Work the Way You Live
We need a better way
How engaged are employees today? The news isn’t great. Only 13% are engaged in their jobs, according to Gallup’s 2013 “State of the Global Workplace” survey of more than 150,000 employees.4 24% are “actively disengaged”—which Gallup defines as dissatisfied and unproductive. Gallup’s research shows that companies with high levels of employee engagement outperform those with low engagement in many different ways. Those companies enjoy 10% higher customer ratings, 21% more productivity and (the bottom line) 22% more profitability.
51% of employees say they’re
dissatisfied with their enterprise
IT department and 44% are
dissatisfied with the devices and
software provided by their employer.
Five principles of work the way you live
Given all these changes, we believe there are five simple principles that guide the “work the way you live” mindset:
Put employees first. Your work tools should be as easy and intuitive to use as today’s consumer apps. Those apps are so easy to use and intuitive that we’ve come to expect that simplicity as the norm. Why should people be forced to use tools at work that they’d uninstall from their own phones at home? Work tools should be designed with user experience foremost in mind: fast, simple and easy to use. No extraneous features to burden users; complexity is hidden. No training required.

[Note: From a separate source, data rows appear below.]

Si–Mg–O–N glass (32 at.% Si, 6.1 at.% Mg, 45.1 at.% O and 16.7 at.% N) by an ML model of a learned potential => density ρ 2.6 g/cc
NiGe deposited on 4H-SiC(000$\bar{1}$) by ML-DFT (r2SCAN) => interfacial energy 1.7 J/m^2
La2InRhO6 [R-3], (2-1-13) surface by ML-DFT (r2SCAN) => γ$_{surf}$ 1.4 J/m^2
Si$_{17.7}$Zn$_{16.6}$W$_{3.4}$O$_{62.3}$ glass by ML-DFT (r2SCAN) (remark: a learned potential made the glass) => dielectric constant κ (static) 7.4
triclinic SrMoO$_6$Se [P$\bar{1}$], point defect Mn$_{\mathrm{Se}}$ by ML-r2SCAN with HSE06 band edges (remark: further charges may be stable) => acceptor ionization energy (−/0) 2.7 eV
Lu$_5$Si$_3$ deposited on O-terminated diamond(100) by ML-r2SCAN with HSE06 band edges (remark: this method failed a lab check) => electron barrier height 3.4 eV
Pd3B on AlN(10-10) by ML-DFT (r2SCAN) => interfacial energy 2.0 J/m^2
monoclinic LiK$_3$SiO$_4$ [P2$_1$/c] by ML-DFT (r2SCAN) => high-frequency dielectric constant 2.5
Sb electrode on a-ZrO$_2$, with 7 interfacial O atoms per nm² by ML-DFT (r2SCAN) (remark: a learned potential made the glass; this method failed a lab check) => effective work function of the metal on the dielectric 5.0 eV
orthorhombic TiO$_2$ [Pbcn], point defect Nb$_{\mathrm{Ti}}$ by ML-hybrid DFT (HSE06) (remark: further charges may be stable) => charge-state transition level (0/+) referenced to the VBM 3.7 eV
hexagonal TlPdHo [P$\bar{6}$2m] by ML-DFT (PBEsol) => bulk modulus K 99 GPa
LaBiGa [P21/c], (001) surface by ML-DFT (r2SCAN) => γ$_{surf}$ 0.7 J/m^2
orthorhombic InKLa$_2$S$_5$ [Cmc2$_1$], point defect Vac$_{\mathrm{S}}$ (q = 0), S-rich conditions by ML-r2SCAN+rVV10 => E$_f$ 2.5 eV
trigonal Pt$_3$PdSn$_4$Ni$_4$Zr$_4$ [P$\bar{3}$m1] by ML-r2SCAN, quasi-harmonic to first order => r2SCAN-calculated average linear thermal expansivity at room temperature 11 ×10⁻⁶ K⁻¹
orthorhombic Ir$_2$Ag$_2$Ni$_9$Ca$_4$ [Ima2] by ML-DFT (r2SCAN) => elastic shear modulus 48 GPa
orthorhombic Ru$_5$Si$_3$(010) deposited on trigonal Te(10$\bar{1}$0) by ML-r2SCAN+rVV10 with HSE06 band edges (remark: this method failed a lab check) => electron barrier height 0.3 eV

Enable work from anywhere. Newer technology give workers the freedom to work anywhere, anytime, on any device.
Make work satisfying. The phenomenal global embrace of social media shows that people want to be connected. Make it easier for your people to connect, collaborate and share with co-workers. Make it simple to find and access information that’s relevant to their job.
Remove barriers to productivity. Modern web apps have helped consumers make remarkable leaps in personal productivity. Think of how easy it is today to find movie times, a weather forecast or the directions to a friend’s house. Having all that information in the palms of our hands is invaluable. But in many work environments, barriers to both individual and team productivity remain: out-of-date tools that limit how people can work together, information that sits in silos instead of being shared and endless meetings and email threads instead of real-time collaboration. Let’s remove those barriers.
Attract and keep digital natives. Digital natives are your future workers. This is the generation that grew up fully immersed in the digital world, and they’re already one-third of the American labor force. As with any group of workers, digital natives seek jobs that are meaningful and rewarding, ones that provide opportunities to grow and advance. But digital natives also have expectations of the workplace experience and technology that are conditioned by their longtime use of consumer web services, mobile apps and social media. They presume their work environment will be open and transparent. And they expect their work experience to be connected, collaborative and team-oriented.